Rencontre, May 11, 2023


10:30 – 12:00
Gabriele Vanoni (INRIA Sophia Antipolis)

We extend intersection types to a computational lambda-calculus with algebraic operations à la Plotkin and Power. We achieve this by considering monadic intersections, whereby computational effects appear not only in the operational semantics, but also in the type system. Since in the effectful setting termination is not anymore the only property of interest, we want to analyze the interactive behavior of typed programs with the environment. Indeed, our type system is able to characterize the natural notion of observation, both in the finite and in the infinitary setting, and for a wide class of effects, such as output, cost, pure and probabilistic nondeterminism, and combinations thereof. The main technical tool is a novel combination of syntactic techniques with abstract relational reasoning, which allows us to lift all the required notions, e.g. of typability and logical relation, to the monadic setting.

Joint work with Francesco Gavazzo and Riccardo Treglia

13:45 – 14:45
Adrienne Lancelot (LIX, École Polytechnique)

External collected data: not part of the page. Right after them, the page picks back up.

At the PET-OMAD-S (machine-learned potential) level, In4Al3As4Sb3 (No. 160) shows a lowest optical phonon at the zone centre (negative if imaginary) of 23.83 cm⁻¹.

First-principles data

Crystal & Space group & Case & measured & Theory & Result \\
\hline
hexagonal La(OH)3 & P63/m & - & - & DFT-r2SCAN & modulus of elasticity in shear 20 GPa; elastic modulus 54 GPa \\
Ho2Cu4GaSi3 & P4mm & - & - & DFT-PBEsol & ρph(300 K) along the most conductive axis 10.20 μΩ-cm; ratio of the largest to the smallest principal resistivity 1.07; ρph(77 K) from Ziman's resistivity formula 1.62 μΩ-cm; temperature coefficient of resistivity (TCR) due to electron-phonon scattering at 300 K 0.373 % per K; electron mean free time in the Drude model at 300 K 17.8 fs; plasma frequency (PBEsol) 5.08 eV \\
stannite Cu2ZnSiTe4 & I-42m & - & density 5.77 g/cm³ (stannite, 300 K, X-ray) & r2SCAN+rVV10 & volumetric mass density 5.80 g/cm3; energy relative to the most stable decomposition products 11 meV atom⁻¹; cohesive energy Ec 3.30 eV/atom \\
Pr2N & P-3m1 & (01-13) surface & - & DFT-r2SCAN & surface energy per unit area 0.85 J/m² \\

Task: estimate the r2SCAN meta-GGA result for the KB<sub>4</sub>C<sub>2</sub>N<sub>3</sub>(100) surface [Amm2] (remark: may be polar).
Answer: surface energy 0.53 J/m²

Task: estimate the r2SCAN+rVV10 result for CsTiTe<sub>2</sub> [R-3m] (remark: the magnetic order is undecided).
Answer: net magnetic moment 0.00 μB per atom

Task: estimate the HSE06 hybrid DFT result for Ca<sub>3</sub>TeSe<sub>2</sub> [P6<sub>3</sub>/mmc].
Answer: calculated least direct gap 3.17 eV and calculated band gap with spin-orbit coupling 2.00 eV

Task: estimate the r2SCAN meta-GGA result for CaSn<sub>2</sub>As<sub>2</sub> [R-3m].
Answer: volume 26.4 Å³ per atom

Q: What does r2SCAN+rVV10 give for AgMgPS<sub>4</sub> [I-4]?
A: The formation energy is -0.66 eV per atom.

Q: What does r2SCAN meta-GGA give for Ti<sub>2</sub>TaC<sub>2</sub>N [P6<sub>3</sub>/mmc]?
A: The shear modulus is 212 GPa and the Young's modulus is 514 GPa.

Task: estimate the r2SCAN meta-GGA result for fcc Ca [Fm-3m].
Answer: volume 43.1 Å³ per atom
In experiments on it, the volume is 43.93 Å³/atom (298 K, diffraction).

Task: estimate the r2SCAN meta-GGA result for PaFe<sub>2</sub>Ga<sub>2</sub>C [P4/mmm].
Answer: formation energy -0.22 eV per atom

Task: estimate the r2SCAN meta-GGA result for Ni<sub>9</sub>Pd<sub>2</sub>B<sub>10</sub> [C2/m].
Answer: calculated band gap 0.00 eV

Q: What does r2SCAN meta-GGA give for ordered Hf<sub>0.75</sub>Zr<sub>0.25</sub>O<sub>2</sub> [I-42m]?
A: The density is 9.37 g/cm³, the energy above competing phases is 43 meV/atom and the cohesive energy is 7.70 eV/atom.

Task: estimate the HSE06 hybrid DFT result for HfSn<sub>2</sub>O<sub>4</sub> [P4<sub>2</sub>/mbc].
Answer: formation energy -2.21 eV per atom

Task: estimate the r2SCAN meta-GGA result for Al<sub>14</sub>Si<sub>3</sub>N<sub>18</sub> [P3m1].
Answer: formation energy -1.49 eV per atom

Simulation summary

Ba₂SeO₅ (#107) by evGW0 -> calculated band gap 5.02 eV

DFT results

Compound  Space group  Method  Result  measured
Ba2ScF8  C2/m  r²SCAN  calculated least direct gap 0.41 eV  -
CaCu2S2  Pnma  HSE  calculated least direct gap 1.96 eV; calculated band gap with spin-orbit coupling 1.95 eV  -
Ba2ScInTe5  Cmc21  HSE  calculated least direct gap 1.50 eV; calculated band gap with spin-orbit coupling 1.23 eV; calculated least direct gap with spin-orbit coupling 1.23 eV  -
TaS4  C2/c  HSE  calculated least direct gap 1.40 eV; calculated band gap with spin-orbit coupling 1.29 eV; calculated least direct gap with spin-orbit coupling 1.40 eV  -
CaIn2F8  C2/m  r²SCAN  calculated least direct gap 5.02 eV  -
Fr2Rh3S4  Fmmm  HSE  calculated least direct gap 1.94 eV  -
CsInSnCl6  P312  HSE  calculated least direct gap 4.04 eV; calculated band gap with spin-orbit coupling 3.78 eV; calculated least direct gap with spin-orbit coupling 4.03 eV  -
MgHg4S5  I-4m2  HSE  calculated least direct gap 0.96 eV; calculated band gap with spin-orbit coupling 0.93 eV; calculated least direct gap with spin-orbit coupling 0.93 eV  -
KCu3S2  C2/m  HSE  calculated least direct gap 1.62 eV; calculated band gap with spin-orbit coupling 1.53 eV  band gap 1.46 eV (powder, UV-vis absorption)
SrSnS2  P4/mmm  HSE  calculated least direct gap 0.26 eV; calculated band gap with spin-orbit coupling 0.17 eV; calculated least direct gap with spin-orbit coupling 0.17 eV  -
Ca2V(PO4)(P2O7)  P21/c  r²SCAN+U  calculated least direct gap 1.79 eV  -
BaCuCrF7  Cc  r²SCAN+U  calculated least direct gap 1.14 eV  -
First-principles data

PuSe2 (space group P4/nmm), (001) biaxial strain, ε = +1.5%
functional: M06-SX
computed electronic band gap: 0.00 eV

AuCsS2O8 (space group P-1), in the RbAuS2O8 lattice
functional: DFT (LDA)
computed minimum vertical band gap: 1.955 eV

Zr3C2N (space group Immm)
functional: PET-OMAD-S (machine-learned potential)
lowest optical-branch frequency at the BZ center (negative for an imaginary mode): 190.7 1/cm

L10 RhV
functional: DFT-PBEsol
formation energy: -0.37 eV atom⁻¹

V3FeAl2C2 (space group P3m1)
functional: SCAN+rVV10
computed electronic band gap: 0.00 eV

In4BPSb4 (space group R3m)
functional: DFT (LDA)
remark: doubtful: it includes the strain energy of another functional's geometry
formation energy: 0.31 eV atom⁻¹

face-centered cubic Ar
functional: HSE06+D3
V/N: 43.0 Å³ per atom

chalcopyrite MgSiAs2 (space group I-42d)
functional: DFT (LDA)
computed minimum vertical band gap: 1.225 eV
measured: band gap = 1.83 eV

Calculated properties

* isolated slab with 12 metal-atom layers built from bulk ferroelectric Pca21 HfO₂ in the (101) orientation, uncapped clean surfaces, c-axis polar: r2SCAN+rVV10 (remark: not checked against measurements; includes the effect of the field from its faces' net charge; it may have no barrier to the lower form; only metastable) slab energy in excess of the bulk crystal divided by the total area of both surfaces 2.519 J/m², relative energy ΔE referenced to monoclinic P21/c bulk 521.6 meV per cation, ΔE above the lowest-energy configuration found for the same film 48 meV per cation
* isolated slab with 8 metal-atom layers built from bulk ferroelectric Pca21 Hf₀.₅Zr₀.₅O₂ in the (101) orientation, P along c, Hf and Zr ordered on alternate planes, F substituted for 3 O per 37 Å² on each face, 2 F per O removed: r2SCAN on r2SCAN+rVV10 geometries (remark: not checked against measurements; includes the effect of the field from its faces' net charge) excess energy normalised to surface area, averaged over both sides, taking the crystal and free HF and H₂O at 0 K as zero -0.976 J/m², energy with respect to the bulk monoclinic (P21/c) phase and isolated HF and H₂O molecules at 0 K -225.6 meV per cation, formation energy of the F-substituted slab from the clean slab and HF with loss of H₂O, per O replaced by 2 F (negative if favourable) -2.241 eV
* isolated slab with 5 metal-atom layers built from bulk ferroelectric Pca21 ZrO₂ in the (111) orientation, polar axis: c, adsorbed H₂O: 3 per face, cell area: 46 Å²: PBEsol on r2SCAN+rVV10 geometries (remark: not checked against measurements; includes the effect of the field from its faces' net charge) slab energy in excess of the bulk crystal and free H₂O at 0 K, divided by the total area of both surfaces -0.004 J/m², ΔE vs. bulk m-phase (P21/c) and free H₂O at 0 K 51.2 meV per cation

{"compound": "In3P2As", "space_group": "P63mc", "system": "(10-10) surface, 3.6 Å film", "method": "HSEsol", "valence band maximum below the vacuum level [eV]": 5.63}
{"compound": "Fe5O8", "space_group": "C2/m, no. 12", "system": "(110) surface, t_film = 4.8 Å", "method": "r²SCAN+rVV10", "valence band maximum below the vacuum level [eV]": 5.74}
{"compound": "AuAlS2", "space_group": "P42/m", "system": "(101) surface, 12.5 Å film", "method": "GGA-PBEsol", "valence band maximum below the vacuum level [eV]": 6.25}
{"compound": "CdHg3S2Te2", "space_group": "R3m, no. 160", "system": "(11-20) surface, t_film = 8.7 Å", "method": "HISS", "valence band maximum below the vacuum level [eV]": 6.04}
{"compound": "In2Ga2BAs5", "space_group": "I-4m2", "system": "(100) surface, 5.9 Å film", "method": "HISS", "valence band maximum below the vacuum level [eV]": 4.99}
{"compound": "AcSbOSe2", "space_group": "P4/nmm, no. 129", "system": "2D form, 1-layer slab", "method": "r²SCAN+rVV10", "valence band maximum below the vacuum level [eV]": 5.16}
{"compound": "PbS", "space_group": "P63/mmc", "system": "(11-20) surface, 8.1 Å film", "method": "GGA-PBEsol", "valence band maximum below the vacuum level [eV]": 4.47, "lab value": "PbS (Fm-3m): ionisation energy = 5 eV (photoemission threshold)"}
{"compound": "Rb4GaI5", "space_group": "I4, no. 79", "system": "(100) surface, t_film = 11.2 Å", "method": "WC", "valence band maximum below the vacuum level [eV]": 4.91}
{"compound": "Ga3NPSb", "space_group": "P3m1, no. 156", "system": "(11-20) surface, t_film = 5.6 Å", "method": "GGA-PBEsol", "valence band maximum below the vacuum level [eV]": 4.82}
{"compound": "ZrBrCl", "system": "Se-on-Cl substitution in a sheet, Se doping level: 8.33%", "method": "HSE", "remark": "doubtful: the step to a band edge, which was taken from another method's bands, may not hold here", "valence band maximum below the vacuum level [eV]": 4.89}
{"compound": "RbGaPH", "space_group": "P3m1", "system": "(11-20) surface, 7.9 Å film", "method": "LDA", "valence band maximum below the vacuum level [eV]": 3.69}
{"compound": "Hf2TiS6", "system": "neutral S antisite on the Hf site in a sheet, 36-atom host supercell", "method": "r²SCAN+D3(BJ)", "remark": "doubtful", "valence band maximum below the vacuum level [eV]": 6.59}
{"compound": "K4AgCl5", "space_group": "I4, no. 79", "system": "(110) surface, t_film = 13.5 Å", "method": "r²SCAN", "valence band maximum below the vacuum level [eV]": 4.72}
{"compound": "Bi4Sb2SeTe8", "space_group": "Cm, no. 8", "system": "2D form, 1-layer slab", "method": "rev-vdW-DF2", "remark": "doubtful", "valence band maximum below the vacuum level [eV]": 5.47}
{"compound": "Bi2InS4I", "space_group": "C2/m, no. 12", "system": "(010) surface, t_film = 9.8 Å", "method": "HSE", "valence band maximum below the vacuum level [eV]": 6.22}
{"compound": "K2AgAuTe2", "space_group": "P-6m2, no. 187", "system": "(11-20) surface, t_film = 7.0 Å", "method": "HSE", "valence band maximum below the vacuum level [eV]": 4.97}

Sangiorgi's normal form bisimilarity is call-by-name, identifies all the call-by-name meaningless terms, and rests on open terms in its definition. The literature contains a normal form bisimilarity for the call-by-value λ-calculus, Lassen's enf bisimilarity, which validates all of Moggi's monadic laws. The starting point of this work is the observation that enf bisimilarity is not the call-by-value equivalent of Sangiorgi's, because it does not identify the call-by-value meaningless terms. The issue has to do with open terms. We then develop a new call-by-value normal form bisimilarity, deemed net bisimilarity, by exploiting an existing formalism for dealing with open terms in call-by-value. It turns out that enf and net bisimilarities are incomparable, as net bisimilarity identifies meaningless terms but it does not validate Moggi's laws. Moreover, there is no easy way to merge them. To better understand the situation, we provide a detailed analysis of the rich range of possible call-by-value normal form bisimilarities, relating them to Ehrhard's call-by-value relational semantics.

15:15 – 16:15
Axel Kerinec (LIPN)

Relational models of lambda-calculus can be presented as type systems, the relational interpretation of a lambda-term being given by the set of its typings. Within a distributors-induced bicategorical semantics generalizing the relational one, we identify the class of ‘categorified’ graph models and show that they can be presented as type systems as well. We prove that all the models living in this class satisfy an Approximation Theorem stating that the interpretation of a program corresponds to the filtered colimit of the denotations of its approximants.

As in the relational case, the quantitative nature of our models allows to prove this property via a simple induction, rather than using impredicative techniques. Unlike relational models, our 2-dimensional graph models are also proof-relevant in the sense that the interpretation of a lambda-term does not contain only its typings, but the whole type derivations. The additional information carried by a type derivation permits to reconstruct an approximant having the same type in the same environment. From this, we obtain the characterization of the theory induced by the categorified graph models as a simple corollary of the Approximation Theorem: two lambda-terms have isomorphic interpretations exactly when their Böhm trees coincide.